The Worst Atheistic Argument in the History of Western Thought
"If God created the universe, then who created God?" Famous atheist Quentin Smith called this “the worst atheistic argument in the history of Western thought". Let's debunk it together.
If everything was created, then who created God?
You’ve heard this before. It’s one of the first arguments anyone hears against theism, and it stumps far too many Christians. But this question isn’t new. People have been asking some version of it for well over two thousand years. From ancient Greece to the Islamic Golden Age, to Hindu and Chinese philosophy, thinkers across cultures have asked whether reality can be explained by an endless chain of causes, or whether there must be a first, uncaused source of all things.

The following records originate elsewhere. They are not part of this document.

Relaxed structures: NaAg2SbS4

In NaAg2SbS4, every Sb atom was replaced by P, As, Nb or Bi. Each began in the structure of NaAg2SbS4, and the atoms and the lattice relaxed within its symmetry.

NaAg2AsS4 (I-42m), held on the lattice of NaAg2SbS4, relaxed in LDA (VASP):
{"group": "I-42m", "cell": {"a": 6.067, "c": 10.306}, "sites": [["Ag", "4d", 0, 0.5, 0.25], ["As", "2b", 0, 0, 0.5], ["Na", "2a", 0, 0, 0], ["S", "8i", 0.2087, 0.2087, 0.6271]]}

Relaxed structures: LaAlO3

Shear strain was applied to LaAlO3 between [110] and [001]. The strain is the decrease of the right angle between them, in hundredths of a radian. Only the atoms relaxed in the strained cells.

LaAlO3 (Pm-3m), +0.75% shear strain between [110] and [001], relaxed in PBE (Quantum ESPRESSO):
{"group": "C2/m", "cell": {"a": 5.398, "b": 5.398, "c": 3.817, "beta": 90.43}, "sites": [["Al", "2a", 0, 0, 0], ["La", "2d", 0, 0.5, 0.5], ["O", "2c", 0, 0, 0.5], ["O", "4e", 0.25, 0.25, 0]]}

LaAlO3 (Pm-3m), +1.5% shear strain between [110] and [001], relaxed in PBE (Quantum ESPRESSO):
{"group": "C2/m", "cell": {"a": 5.398, "b": 5.398, "c": 3.817, "beta": 90.86}, "sites": [["Al", "2a", 0, 0, 0], ["La", "2d", 0, 0.5, 0.5], ["O", "2c", 0, 0, 0.5], ["O", "4e", 0.25, 0.25, 0]]}

LaAlO3 (Pm-3m), +2.25% shear strain between [110] and [001], relaxed in PBE (Quantum ESPRESSO):
{"group": "C2/m", "cell": {"a": 5.398, "b": 5.398, "c": 3.817, "beta": 91.29}, "sites": [["Al", "2a", 0, 0, 0], ["La", "2d", 0, 0.5, 0.5], ["O", "2c", 0, 0, 0.5], ["O", "4e", 0.25, 0.25, 0]]}

Relaxed structures: SrCaHf2O6

In SrCaHf2O6, a fraction x of the Hf atoms was replaced by Zr. Every composition used one cell of 10 atoms with 2 of these sites, and the atoms and the lattice relaxed.

SrCaZr2O6 (I-42m), unstable to distortion according to a learned potential, relaxed in PBE (VASP):
{"group": "I-42m", "cell": {"a": 5.748, "c": 8.354}, "sites": [["Ca", "2a", 0, 0, 0], ["O", "4c", 0, 0.5, 0], ["O", "8i", 0.1826, 0.1826, 0.7626], ["Sr", "2b", 0, 0, 0.5], ["Zr", "4d", 0, 0.5, 0.25]]}
Relaxed structures: NbW2MoSe8

One point defect at a time was put into NbW2MoSe8: Se-on-W antisite (site 1 of 2); Mo-on-W antisite (site 1 of 2). The perfect cell has 24 atoms. Its lattice was held, and the atoms relaxed.

A neutral Se-on-W antisite (site 1 of 2) in NbW2MoSe8 (Pmm2), 24-atom cell, relaxed in PBE+D3(BJ) (GPAW):
24
Lattice="-6.6294 0 0 3.3147 0 5.7413 0 12.6215 0" pbc="T T T"
Se -4.936 4.512 0.848
Se -4.936 8.107 0.848
W -4.987 12.62 0.939
W -1.676 12.62 0.937
Se -1.747 4.637 0.954
Se -1.747 7.981 0.954
W -3.383 6.309 1.834
Se -3.331 1.664 1.902
Se -0.018 1.66 1.899
Se -3.331 10.955 1.902
Se -0.018 10.959 1.899
Se 0.571 6.309 2.25
Se -3.349 4.637 3.783
Se -3.349 7.982 3.783
Mo -3.335 12.62 3.817
Mo -0.011 12.62 3.818
Se -0.062 4.497 3.899
Se -0.062 8.122 3.899
Se -1.673 1.658 4.767
Se 1.644 1.666 4.772
Nb -1.645 6.309 4.781
Nb 1.569 6.309 4.797
Se -1.673 10.961 4.767
Se 1.644 10.952 4.772

A neutral Mo-on-W antisite (site 1 of 2) in NbW2MoSe8 (Pmm2), 24-atom cell, relaxed in PBE+D3(BJ) (GPAW):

Again and again, they came to the same conclusion: reality requires an uncaused cause.
Because of this, it’s ironic that the question still circulates today as if it were some devastating objection. In fact, even famous atheists have acknowledged its failure. Quentin Smith once called it “the worst atheistic argument in the history of Western thought” because it misunderstands the very definition of the terms being used.

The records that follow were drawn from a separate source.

Relaxed surfaces of Ca3Co8Ge7GaKSr (I4mm)

Miller indices refer to the conventional cell with roughly a = 4.0 Å, c = 49.8 Å. A slab's termination, or an adsorbate's site, needn't be the most stable one. Unless it was free, the lattice is the bulk crystal's, which may come from another functional.

A (001) slab (3 Ca, 8 Co, 1 Ga, 7 Ge, 1 K and 1 Sr atoms), relaxed in r2SCAN+rVV10 with the first 12 atoms held:
21
Lattice="3.9486 0 0 0 3.9486 0 0 0 36.5884" pbc="T T F"
Ca 1.974 1.974 13.016
Ge 0 0 14.364
Co 1.974 0 15.521
Co 0 1.974 15.521
Ga 1.974 1.974 16.765
Ca 0 0 18.096
Ge 1.974 1.974 19.448
Co 1.974 0 20.669
Co 0 1.974 20.669
Ge 0 0 21.877
Ca 1.974 1.974 23.211
Ge 0 0 24.557
Sr 0 0 7.815
Ge 1.974 1.974 9.192
Co 1.974 0 10.446
Co 0 1.974 10.446
Ge 0 0 11.65
Co 1.974 0 25.741
Co 0 1.974 25.741
Ge 1.974 1.974 26.948
K 0 0 28.721

Relaxed structures: ScAg4

Films of ScAg4 with (110) faces were cut to different thicknesses. Each has the bulk's composition, and bare surfaces. The in-plane lattice was held at the bulk's, and all atoms relaxed.

The (110) surface of ScAg4 (I4/m), 4.6 Å film, relaxed in r2SCAN:
5
Lattice="4.0641 0 0 -2.0321 4.6718 0 0 0 16.6926" pbc="T T F"
Ag 0 0.924 6.562
Ag 2.032 2.811 7.319
Sc 2.032 0 8.346
Ag 0 1.86 9.374
Ag 2.032 3.748 10.131

The (110) surface of ScAg4 (I4/m), 4.6 Å film, relaxed in PBEsol:
5
Lattice="4.0356 0 0 -2.0178 4.6135 0 0 0 16.6926" pbc="T T F"
Ag 0 0.917 6.584
Ag 2.018 2.775 7.343
Sc 2.018 0 8.346
Ag 0 1.838 9.35
Ag 2.018 3.697 10.108

The (110) surface of ScAg4 (I4/m), 9.2 Å film, relaxed in r2SCAN:
10
Lattice="4.0641 0 0 -2.0321 4.6718 0 0 0 21.3061" pbc="T T F"
Ag 0 0.962 6.501
Ag 2.032 2.834 7.36
Sc 0 4.655 8.261
Ag 0 1.88 9.273
Ag 2.032 3.743 10.2
Ag 2.032 0.929 11.106
Ag 0 2.792 12.033
Sc 0 0.017 13.045
Ag 2.032 1.838 13.946
Ag 0 3.71 14.805

The (110) surface of ScAg4 (I4/m), 9.2 Å film, relaxed in PBEsol:
10
Lattice="4.0356 0 0 -2.0178 4.6135 0 0 0 21.3061" pbc="T T F"
Ag 0 0.955 6.554
Ag 2.018 2.796 7.407
Sc 0 4.596 8.29
Ag 0 1.854 9.29
Ag 2.018 3.695 10.207
Ag 2.018 0.919 11.099
Ag 0 2.759 12.016
Sc 0 0.018 13.016
Ag 2.018 1.818 13.899
Ag 0 3.659 14.752

The (110) surface of ScAg4 (I4/m), 13.8 Å film, relaxed in r2SCAN:
15
Lattice="4.0641 0 0 -2.0321 4.6718 0 0 0 25.9197" pbc="T T F"
Ag 0 0.941 6.472
Ag 2.032 2.81 7.322
Sc 0 4.629 8.247
Ag 0 1.858 9.255
Ag 2.032 3.725 10.157
Ag 2.032 0.924 11.074
Ag 0 2.802 12.034
Sc 0 0 12.96
Ag 2.032 1.87 13.886
Ag 0 3.748 14.846
Ag 0 0.947 15.763
Ag 2.032 2.814 16.665
Sc 2.032 0.043 17.673
Ag 0 1.861 18.598
Ag 2.032 3.731 19.447

The (110) surface of ScAg4 (I4/m), 13.8 Å film, relaxed in PBEsol:
15
Lattice="4.0356 0 0 -2.0178 4.6135 0 0 0 25.9197" pbc="T T F"
Ag 0 0.946 6.555
Ag 2.018 2.785 7.398
Sc 0 4.582 8.302
Ag 0 1.844 9.3
Ag 2.018 3.686 10.192
Ag 2.018 0.918 11.097
Ag 0 2.768 12.043
Sc 0 0 12.96
Ag 2.018 1.846 13.876
Ag 0 3.695 14.822
Ag 0 0.928 15.728
Ag 2.018 2.77 16.619
Sc 2.018 0.032 17.617
Ag 0 1.829 18.522
Ag 2.018 3.667 19.365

By the word “God”, we do not mean a powerful being inside the universe. We mean the First Cause, the Unmoved Mover, the cause of all being itself—the one who exists outside of space, time, and matter. If God were bound by space, time, and matter, He could not have created them, because He would simply be part of the creation. God never began to exist. Logically, He is the cause of existence itself.
Only things that begin to exist need a cause. The universe began to exist, which means the universe requires a cause outside of itself. This is at the core of the Cosmological argument. To say that someone had to push the first domino for the domino chain to begin is basic logic. It would be logically impossible to believe that nobody ever pushed the first domino, or that it’s been going on eternally in the past, as the theory of Infinite Regression incorrectly proposes. If you’re hiking in the mountains and stumble upon a well-built cabin, you know a builder built it. If you’re standing by a railroad track and passenger cars keep flying past you, even if you can’t see the beginning or the end, you would never believe there’s no engine pulling the train, or that it’s just an eternal line of boxcars. Yet that’s exactly what atheism asks you to believe. That is the logical fallacy, the special pleading. They are the ones that are cheating the system when they admit that everything around us, from your phone to a beautiful painting, has a cause, yet insist that the entire universe, which is infinitely more complex and ordered, somehow had no cause at all.
At its core, this objection is a contradiction in terms. It’s like asking, “Who created the uncreated?” “Who married the bachelor?” Or “What’s north of the North Pole?” The question only sounds compelling if God is incorrectly imagined as just another object within the universe.
The same confusion appears in the familiar middle-school gotcha question: “If God is all-powerful, can He create a stone so heavy He cannot lift it?” This is just another contradiction in terms. Can an all-powerful being be not all-powerful? Can black be white? Can you see how ridiculous this sounds?
So the next time someone asks you, “If God created the universe, who created God?”, just ask them back: what do you mean by God? Or even more simply: can whatever created space, time, and matter be made of space, time, and matter? Who married the bachelor?
Once the definition is clear, the objection disappears.
I hope this helps. God bless, and MERRY CHRISTMAS!